TriQuint Semiconductor, a leading RF products manufacturer and foundry services provider, announced that it has been awarded a $16.2 M Defense Advanced Research Projects Agency (DARPA) multi-year Gallium Nitride (GaN) R&D contract to create complex, high dynamic range circuits for future defense and aerospace applications.

TriQuint received its DARPA contract to advance GaN research and develop new generations of compound semiconductor circuits through the Nitride Electronic NeXt-Generation Technology (NEXT) program. TriQuint's Principal Investigator, Senior Fellow Paul Saunier, explained that achieving NEXT program goals could lead to GaN circuits as radically different as today’s computers are compared to those in the 1980s.

“GaN is already recognized for its ability to handle more power per square millimeter than other semiconductor technologies like gallium arsenide, and much more so than silicon. Yet even with the advances TriQuint has pioneered, today’s analog GaN technology has frequency and power limits.”

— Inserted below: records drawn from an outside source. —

{"compound": "amorphous InGaZnO₄", "system": "O atom (bonded to 1 In and 3 Ga; to 1 In and 2 Ga without the defect; 3.92 Å from the defect) at an O vacancy holding two H (charge +2; as one H on metal and a hydroxyl; the missing O was bonded to 2 Ga and 1 Zn; nearest metals Ga at 2.0 Å, Zn at 2.1 Å, Ga at 2.5 Å, Ga at 3.1 Å and In at 3.4 Å)", "method": "LAK on r2SCAN geometries", "remark": "such values missed their lab check; a learned potential made the glass", "C_Q(¹⁷O) [MHz]": -1.16}
{"compound": "a-InGaZnO (In:Ga:Zn = 5:1:3)", "system": "O atom (bonded to 3 In and 1 Zn at 1.95 to 2.31 Å), no defects, quench #2", "method": "r2SCAN with semicore states", "remark": "such values missed their lab check; a learned potential made the glass", "C_Q(¹⁷O) [MHz]": 1.75}
{"compound": "Ga-Zn-O in the amorphous phase (Ga:Zn at. ratio 5:1)", "system": "O atom (bonded to 3 Ga; 2.67 Å from the defect) at interstitial H (charge -1; as H on metal; nearest metals Ga at 1.6 Å, Ga at 2.4 Å, Ga at 2.9 Å, Ga at 3.0 Å and Zn at 3.1 Å)", "method": "r2SCAN", "remark": "such values missed their lab check; a learned potential made the glass; usually not the lowest form at this charge", "C_Q(¹⁷O) [MHz]": 3.93, "electric field gradient asymmetry parameter": 0.68}
{"compound": "Ga-Zn-O in the amorphous phase (Ga:Zn at. ratio 1:2)", "system": "O atom (bonded to 2 Ga and 1 Zn; 2.75 Å from the defect) (the higher in coupling of 2 such) at an O vacancy (charge +2; the missing O was bonded to 1 Ga and 2 Zn; nearest metals Zn at 2.1 Å, Ga at 2.5 Å, Zn at 2.5 Å, Ga at 2.6 Å and Ga at 3.7 Å)", "method": "r2SCAN", "remark": "such values missed their lab check; a learned potential made the glass", "C_Q(¹⁷O) [MHz]": 5.12, "electric field gradient asymmetry parameter": 0.60}
{"compound": "a-InGaZnO (In:Ga:Zn = 2:1:2)", "system": "O atom (bonded to 3 In and 1 Zn; 3.50 Å from the defect) at interstitial H (charge -1; as H on metal; nearest metals In at 1.8 Å, Zn at 1.8 Å, In at 3.0 Å, Zn at 3.1 Å and Zn at 3.2 Å)", "method": "HSE06 on r2SCAN geometries", "remark": "such values missed their lab check; a learned potential made the glass; usually not the lowest form at this charge", "C_Q(¹⁷O) [MHz]": -2.27}
{"compound": "a-InGaZnO (In:Ga:Zn = 10:1:1)", "system": "O atom (bonded to 3 In at 2.06 to 2.18 Å) (the lower in coupling of 2 such), no defects, quench #1", "method": "LAK on r2SCAN geometries", "remark": "such values missed their lab check; a learned potential made the glass", "C_Q(¹⁷O) [MHz]": -3.73}
{"compound": "In-Zn-O in the amorphous phase (In:Zn at. ratio 1:1)", "system": "O atom (bonded to 2 In and 1 Zn; to 3 In and 1 Zn without the defect; 3.03 Å from the defect) at an O vacancy holding one H (charge -1; as H on metal; the missing O was bonded to 2 In and 1 Zn; nearest metals In at 1.6 Å, In at 1.8 Å, Zn at 2.3 Å, In at 3.2 Å and In at 3.3 Å)", "method": "LAK on r2SCAN geometries", "remark": "such values missed their lab check; a learned potential made the glass; the structure isn't a minimum in HSE06; it may ionize in a larger cell; metals trap two of the electrons, and in HSE06 such forms are almost never as stable as charge +1", "C_Q(¹⁷O) [MHz]": 3.02}
{"compound": "amorphous In-Ga-Zn oxide (In:Ga:Zn = 1:1:2)", "system": "O atom (bonded to 1 In, 1 Ga and 2 Zn; 3.12 Å from the defect) at interstitial H (charge +1; as a hydroxyl; nearest metals Zn at 2.6 Å, In at 2.6 Å, In at 2.8 Å, Zn at 2.8 Å and Ga at 3.0 Å)", "method": "HSE06 on r2SCAN geometries", "remark": "such values missed their lab check; a learned potential made the glass", "C_Q(¹⁷O) [MHz]": 2.19}
{"compound": "a-InGaZnO (In:Ga:Zn = 4:1:1)", "system": "O atom (bonded to 3 In and 1 Zn; to 2 In and 1 Zn without the defect; 3.86 Å from the defect) at an O vacancy holding one H (charge +1; as H on metal; the missing O was bonded to 3 In and 1 Zn; nearest metals Zn at 1.9 Å, In at 2.1 Å, In at 2.2 Å, In at 2.4 Å and In at 3.6 Å)", "method": "LAK on r2SCAN geometries", "remark": "such values missed their lab check; a learned potential made the glass", "C_Q(¹⁷O) [MHz]": -1.73}
{"compound": "In-Ga-O in the amorphous phase (In:Ga at. ratio 3:1)", "system": "O atom (bonded to 3 In; to 4 In without the defect; 2.40 Å from the defect) at an O vacancy (charge +2; the missing O was bonded to 3 In and 1 Ga; nearest metals In at 2.4 Å, In at 2.4 Å, In at 2.7 Å, Ga at 3.0 Å and Ga at 3.5 Å)", "method": "LAK on r2SCAN geometries", "remark": "such values missed their lab check; a learned potential made the glass; includes a lasting rearrangement of the glass", "C_Q(¹⁷O) [MHz]": 5.06}
{"compound": "amorphous In2O3", "system": "O atom (bonded to 3 In at 2.14 to 2.27 Å), defect-free, quenched sample 2", "method": "r2SCAN with semicore states", "remark": "such values missed their lab check; a learned potential made the glass; the sign means little, as η is near 1", "C_Q(¹⁷O) [MHz]": -3.78}
{"compound": "amorphous In-Ga-Zn oxide (In:Ga:Zn = 4:2:3)", "system": "O atom (bonded to 3 In and 1 Ga; 2.91 Å from the defect) at an O vacancy (charge +2; the missing O was bonded to 2 In, 1 Ga and 1 Zn; nearest metals Zn at 1.8 Å, Ga at 2.5 Å, In at 2.6 Å, In at 2.7 Å and Zn at 3.5 Å)", "method": "LAK on r2SCAN geometries", "remark": "such values missed their lab check; a learned potential made the glass; the structure isn't a minimum in HSE06", "C_Q(¹⁷O) [MHz]": 2.40}
{"compound": "a-InGaZnO (In:Ga:Zn = 1:3:6)", "system": "O atom (bonded to 2 Ga and 2 Zn; to 1 Ga and 2 Zn without the defect; 2.74 Å from the defect) at interstitial H (charge -1; as H on metal; nearest metals Zn at 1.6 Å, Zn at 1.7 Å, Zn at 2.7 Å, Zn at 3.0 Å and Zn at 3.0 Å)", "method": "HSE06 on r2SCAN geometries", "remark": "such values missed their lab check; a learned potential made the glass; usually not the lowest form at this charge", "C_Q(¹⁷O) [MHz]": -3.07}
{"compound": "a-InGaZnO (In:Ga:Zn = 1:4:1)", "system": "O atom (bonded to 3 Ga; 3.63 Å from the defect) at interstitial H (charge +1; as a hydroxyl; nearest metals Ga at 2.3 Å, Zn at 2.5 Å, Ga at 2.5 Å, Ga at 2.5 Å and Zn at 2.8 Å)", "method": "HSE06 on r2SCAN geometries", "remark": "such values missed their lab check; a learned potential made the glass", "C_Q(¹⁷O) [MHz]": 4.52}
{"compound": "amorphous Ga-Zn oxide (Ga:Zn = 2:1)", "system": "O atom (bonded to 3 Ga at 1.88 to 1.92 Å), defect-free, quenched sample 2", "method": "r2SCAN", "remark": "such values missed their lab check; a learned potential made the glass", "C_Q(¹⁷O) [MHz]": 6.18, "electric field gradient asymmetry parameter": 0.41}
{"compound": "a-InGaZnO (In:Ga:Zn = 1:3:2)", "system": "O atom (bonded to 2 In, 1 Ga and 1 Zn; 2.58 Å from the defect) at an O vacancy (charge 0; the missing O was bonded to 3 In and 1 Ga; nearest metals Ga at 1.7 Å, In at 2.2 Å, In at 2.5 Å, In at 2.6 Å and Zn at 3.1 Å)", "method": "r2SCAN", "remark": "such values missed their lab check; a learned potential made the glass", "C_Q(¹⁷O) [MHz]": 3.51, "electric field gradient asymmetry parameter": 0.72}
{"compound": "amorphous In-Zn oxide (In:Zn = 1:2)", "system": "O atom (bonded to 1 In and 3 Zn; 3.08 Å from the defect) at interstitial H (charge -1; as a hydroxyl; nearest metals Zn at 2.5 Å, Zn at 2.5 Å, Zn at 2.7 Å, In at 2.9 Å and Zn at 3.1 Å)", "method": "r2SCAN", "remark": "such values missed their lab check; a learned potential made the glass; it may ionize in a larger cell; metals trap two of the electrons, and in HSE06 such forms are almost never as stable as charge +1; includes a lasting rearrangement of the glass", "C_Q(¹⁷O) [MHz]": 2.94, "electric field gradient asymmetry parameter": 0.25}
{"compound": "amorphous In-Zn oxide (In:Zn = 1:3)", "system": "O atom (bonded to 1 In and 3 Zn at 1.91 to 2.24 Å), defect-free, quenched sample 4", "method": "LAK on r2SCAN geometries", "remark": "such values missed their lab check; a learned potential made the glass; the sign means little, as η is near 1", "C_Q(¹⁷O) [MHz]": -2.04}
{"compound": "amorphous In-Ga-Zn oxide (In:Ga:Zn = 2:1:1)", "system": "O atom (bonded to 1 In and 2 Ga; to 1 In, 2 Ga and 1 Zn without the defect; 2.02 Å from the defect) at an O vacancy (charge +2; the missing O was bonded to 2 In, 1 Ga and 1 Zn; nearest metals Zn at 2.2 Å, Ga at 2.4 Å, In at 2.4 Å, In at 2.6 Å and Zn at 3.5 Å)", "method": "HSE06 on r2SCAN geometries", "remark": "such values missed their lab check; a learned potential made the glass", "C_Q(¹⁷O) [MHz]": 5.20}
{"compound": "a-InGaZnO (In:Ga:Zn = 3:1:1)", "system": "O atom (bonded to 2 Ga and 1 Zn; 3.33 Å from the defect) at an O vacancy (charge +2; the missing O was bonded to 2 In and 1 Ga; nearest metals Ga at 1.9 Å, In at 2.2 Å, In at 2.2 Å, In at 3.4 Å and In at 3.8 Å)", "method": "HSE06 on r2SCAN geometries", "remark": "such values missed their lab check; a learned potential made the glass; includes a lasting rearrangement of the glass", "C_Q(¹⁷O) [MHz]": 4.42}
{"compound": "amorphous Ga₂O₃", "system": "O atom (bonded to 3 Ga; 3.30 Å from the defect) at an O vacancy holding one H (charge -1; as H on metal; the missing O was bonded to 3 Ga; nearest metals Ga at 1.3 Å, Ga at 1.8 Å, Ga at 2.5 Å, Ga at 3.0 Å and Ga at 3.1 Å)", "method": "LAK on r2SCAN geometries", "remark": "such values missed their lab check; a learned potential made the glass; metals trap two of the electrons, and in HSE06 such forms are almost never as stable as charge +1", "C_Q(¹⁷O) [MHz]": 4.93}
{"compound": "amorphous In-Ga-Zn oxide (In:Ga:Zn = 5:1:6)", "system": "O atom (bonded to 2 In and 1 Zn at 1.98 to 2.08 Å), defect-free, quenched sample 3", "method": "HSE06 on r2SCAN geometries", "remark": "such values missed their lab check; a learned potential made the glass", "C_Q(¹⁷O) [MHz]": 5.34}
{"compound": "amorphous In-Ga oxide (In:Ga = 1:5)", "system": "O atom (bonded to 1 In and 2 Ga; 3.40 Å from the defect) at an O vacancy (charge +2; the missing O was bonded to 3 Ga; nearest metals Ga at 2.1 Å, Ga at 2.6 Å, Ga at 2.7 Å, Ga at 3.1 Å and Ga at 3.4 Å)", "method": "HSE06 on r2SCAN geometries", "remark": "such values missed their lab check; a learned potential made the glass; includes a lasting rearrangement of the glass", "C_Q(¹⁷O) [MHz]": 6.26}
{"compound": "a-InGaZnO (In:Ga:Zn = 1:1:4)", "system": "O atom (bonded to 1 Ga and 3 Zn; 3.29 Å from the defect) at an O vacancy (charge 0; the missing O was bonded to 1 In, 1 Ga and 1 Zn; nearest metals Ga at 1.4 Å, In at 1.8 Å, Zn at 2.5 Å, In at 3.5 Å and In at 3.5 Å)", "method": "LAK on r2SCAN geometries", "remark": "such values missed their lab check; a learned potential made the glass", "C_Q(¹⁷O) [MHz]": -2.17}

“NEXT circuits will be ‘game-changing’ technology that could radically improve performance in defense and aerospace applications like phased array radar and communications. NEXT calls for complex digital GaN circuits that also have very high breakdown voltages—something that silicon can’t do, and that is also beyond the scope of today’s other semiconductor processes,” said Saunier.

David Fanning, TriQuint’s Program Manager for NEXT, described the different segments of the new DARPA contract and key performance milestones. “The initial phase will run two years, pursuing devices that can operate at 300 GHz with essential yield levels of a small circuit. The 18-month Phase II program will push the operating frequency to 400 GHz while increasing yield and circuit size. The third and final 12-month segment will seek to extend the operating frequency to 500 GHz while also substantially increasing yield and circuit size,” he said.

Fanning explained that another key aspect of the NEXT program will be to develop enhancement-depletion (E/D) mode GaN circuits, similar to the E/D circuits that TriQuint uses for greater functionality and power handling in its Gallium Arsenide devices.

The TriQuint NEXT team will include IQE plc, a leading manufacturer of advanced GaN semiconductor wafers. TriQuint will also team with University of Notre Dame Professors Patrick Fay, Debdeep Jena, Greg Snider and Huili Xing to explore alternative wafer materials and circuit designs. University of Illinois Professor Ilesanmi Adesida will assist with work to develop advanced fabrication processes.

TriQuint has been a leader in GaN research for both defense and civilian applications since 1999. In addition to defense products, TriQuint has released GaN amplifiers for civilian applications and has provided commercial GaN foundry services since 2008. TriQuint was selected in 2009 by DARPA to lead a Phase III effort of the Wide Bandgap Semiconductor (WGBS-RF) R&D program that is developing high-power, wideband GaN circuits with defense and aerospace applications.